First things first, try to find out why you were rejected. If you’ve received any letters or emails from the lender, these might give you a reason. Alternatively, you could give them a call to try and learn more.
If you can’t get in contact with the lender directly, look at your credit report. You might find that your score has dipped recently or there might be a mistake listed that’s making your payment history look worse than it should.
Finally, read over their eligibility requirements. Maybe there’s an age limit or income threshold that you missed while skim reading the first time round.
When you feel like an appeal is the best way forward, you can ask the lender for a reconsideration.
Depending on the lender, they might outline a formal appeal process on their website. If not, you can’t go wrong by writing a clear and concise email or letter explaining exactly why you think your rejection is a mistake and why they should reconsider.
In most cases, the lender will ask you to supply additional documents to support your case. This could include things like proof of income if your application was rejected due to your affordability, proof of address if you mistyped your street name, or proof of identity if you got your date of birth wrong.
If you’ve found a mistake on your credit report, you can raise this with the relevant credit reference agency and work to get it corrected.

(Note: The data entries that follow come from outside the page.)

Zr2CuGe4 (171) (Cmcm) | DFT-r2SCAN | work function φ: 4.40 eV
SrPd4Ga6 (11-20) (P-6m2) | DFT-r2SCAN | work function φ: 4.04 eV
NbW3Mo2 (Imma), (130) surface | DFT-r2SCAN | work function φ: 4.06 eV
Hf2Ni2P3 (10-1) (C2/m), no spin | DFT-r2SCAN | work function φ: 4.40 eV
LaHf2Ir2 (103) (I4/mmm) | DFT-r2SCAN | work function φ: 3.31 eV
Ta5Mn3 (112) (P4/mmm), no spin | DFT-r2SCAN | work function φ: 3.82 eV
DyZn5 (20-21) (P6/mmm) | DFT-r2SCAN | work function φ: 4.04 eV
Sc2OsZn (Fm-3m), (111) surface | r²SCAN+rVV10 | work function φ: 3.42 eV
Ca4Cu (100) (C2/m) | DFT-r2SCAN | work function φ: 2.90 eV
Fe5B2 (111) (Cmmm) | r²SCAN+rVV10 | work function φ: 5.04 eV
Sc3Zn2Al (131) (Cmmm) | DFT-PBEsol | work function φ: 3.93 eV
Sc6Ni2Pd (011) (Immm), no spin | DFT-r2SCAN | work function φ: 3.59 eV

HSE06 on r²SCAN geometries gives an O vacancy holding two H (charge +1; as two H on metals; the missing O was bonded to 2 In, 1 Ga and 1 Zn; nearest metals Ga at 1.7 Å, Zn at 2.0 Å, In at 2.6 Å, In at 2.9 Å and Ga at 3.1 Å) in low-density a-InGaZnO4 model with ρ = 5.53 g·cm⁻³ (remark: not checked against measurements; a learned potential made the glass; the structure isn't a minimum in HSE06; this form is never the stable one in HSE06) a standard deviation of the full EPR spectrum due to In, Ga and H hyperfine splittings of 17.0 mT, a standard deviation σ of the entire In, Ga and H hyperfine pattern in ESR after removing the nucleus with the largest contribution of 6.4 mT and a normalized participation ratio of the spin density (~170-atom cell) of 0.020.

Calculated properties

Compound	Symmetry	Case	Method	Remark	Lowest zone-center optical phonon frequency (negative if imaginary) [1/cm]
α-LaC₂	-	+1.6% uniaxial strain along [001]	GGA-PBEsol	-	295.9
ZnHgSTe	#115	-	Stillinger-Weber (force field)	-	46.08
lonsdaleite (C)	-	+2% biaxial strain in the (0001) plane, other dimensions held	GGA-PBEsol	-	507.7
GaYScN₃	#156	-	PET-OMAD-S (machine-learned potential)	-	94.77
InN	-	-	GGA-PBEsol	-	78.84
ZnCdAsBr	#160	-	PBE+D3(BJ)	-	16.08
PbZrSr₂O₆	#38	-	SevenNet-0+D3(BJ) (machine-learned potential)	-	-51.91
Zn₃SeTe₂	#36	-	SevenNet-l3i5 (machine-learned potential)	-	35.60
Ga₂TeSe	#160	-1.5% biaxial strain in the (0001) plane, other dimensions held	PBE+D3(BJ)	-	49.47
PbAl₂	#139	-	rev-vdW-DF2	doubtful: it relaxed to a cell whose proportions differ from the given one's by over 8%	24.72
W₂MoTa	#216	-	rev-vdW-DF2	-	170.3
As₃Sb	#6	-	GGA-PBEsol	-	62.73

Calculated properties

Within r2SCAN+rVV10, polar orthorhombic (Pca21) Hf₀.₅Zr₀.₅O₂ with Y on 6.25% of the cation sites and Ta on 6.25% of the cation sites (fully relaxed, single Hf₁₄Zr₁₄Y₂Ta₂O₆₄ SQS) is found to have a mean Y charge state from Bader partitioning, positive for electron loss of 2.25 e, a mean Hf charge state from Bader partitioning, positive for electron loss of 2.73 e, a mean Zr charge state from Bader partitioning, positive for electron loss of 2.69 e, a mean Ta charge state from Bader partitioning, positive for electron loss of 3.04 e and a mean O charge state from Bader partitioning, positive for electron loss of -1.35 e.
Within PBE0-D3(BJ)//ωB97X-D3(BJ), gaseous Zn(NiPr2) (name: (diisopropylamido)zinc) (remark: not checked against measurements) is found to have a vertical ionization energy of 7.06 eV, an EA_v of 0.95 eV, an EA (adiabatic) of 1.23 eV and a first VDE of the corresponding monoanion of 1.58 eV.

compound	symmetry	method	remark	energy relative to the composition-weighted average of AuAg4In and AuAg4Sn in their C2/m forms [meV per atom]
Au2Ag8InSn	P-1	vdW-DF2	doubtful: it includes the strain energy of another functional's geometry	1.681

First-principles data

When ZnTi3B4 (space group Pmmm) is calculated with r2SCAN meta-GGA, the crystallographic density D_x is 5.17 g cm⁻³, the energy above the convex hull of competing phases is 14 meV per atom, the E_coh per atom is 5.93 eV/atom and the DOS(E_F) is 0.18 per eV per atom.

When Ta2Ti3C4 (space group C2/m) is calculated with DFT (PBEsol), the crystallographic density D_x is 8.95 g cm⁻³, the energy above the convex hull of competing phases is 1 meV per atom and the DOS(E_F) is 0.27 per eV per atom.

crystal	case	method	remark	result
clean RuAl(110) surface	surface Ru atom (bonded to 6 Al and 4 Ru, and to C and O of the adsorbate; 0.1 Å above the adsorbate-free surface's top heavy atom) beside intact adsorbed EtCOOH, surface coverage 1.00 nm⁻²	PBEsol ΔSCF on r2SCAN+rVV10 geometries	its lab check passed, but had no case like this; its calibration, in a metal, may not carry over	Ru 3d5/2 core-level binding energy relative to E_F (calibrated against one experimental peak) 279.14 eV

While there’s no way to guarantee a car finance approval, there are a few different ways that you can weigh the odds in your favour:
One of the best things about your credit score is that it’s never fixed. No matter what it looks like right now, you can take steps to improve it over time. Positive actions that could gain you a few points include registering on the electoral roll, making all your payments on time, keeping your overall credit utilisation low, and regularly checking your credit report for mistakes.
The larger the loan, the higher the risk for the lender. If you’re struggling to get an approval due to your affordability or credit score, choosing a cheaper, second-hand car or a model that’s missing the more premium features could reduce the amount you need to borrow and improve your eligibility.
The same principle applies when it comes to your deposit. The more you can put down, the less you’ll need to borrow. If you can afford to wait a little while to buy your new wheels and save a bigger deposit or dip into your holiday fund every little helps (just ask Tesco).
Finding yourself stuck in a financial dead end? Don’t worry; alternative routes are available. If making an appeal or reapplying isn’t an option for you, consider:
The world of car finance is bigger than you might think. There are lots of different lenders out there and many help people who wouldn’t get approved elsewhere. That might include specialist bad credit car finance lenders, disability car finance providers, and more.
Sometimes it’s best not to go it alone. With a joint loan, you’ll be sharing responsibility for the finance with someone else. This could help boost your affordability as it won’t just be your income that’s considered.
If your credit score is the issue, then a guarantor loan might be a good option. This type of finance means you’ll appoint someone as a guarantor – usually someone with a good credit score – who will agree to step in and pay your loan payments if you can’t.
A personal loan works differently to types of car finance like Hire Purchase (HP) and Personal Contract Purchase (PCP) as it’s not secured against the car. Instead, you’ll be its legal owner as soon as you use the loan to pay the dealer. You might also be able to get a personal loan from your bank even if you have a less than perfect credit score if you’ve been a loyal, long-term customer.
If car ownership isn’t all that important to you, you might want to consider a lease. Also known as Personal Contract Hire (PCH), this finance type is a lot like a long-term car rental. You’ll pay a fixed amount each month and then when the lease ends, you’ll simply hand the car back.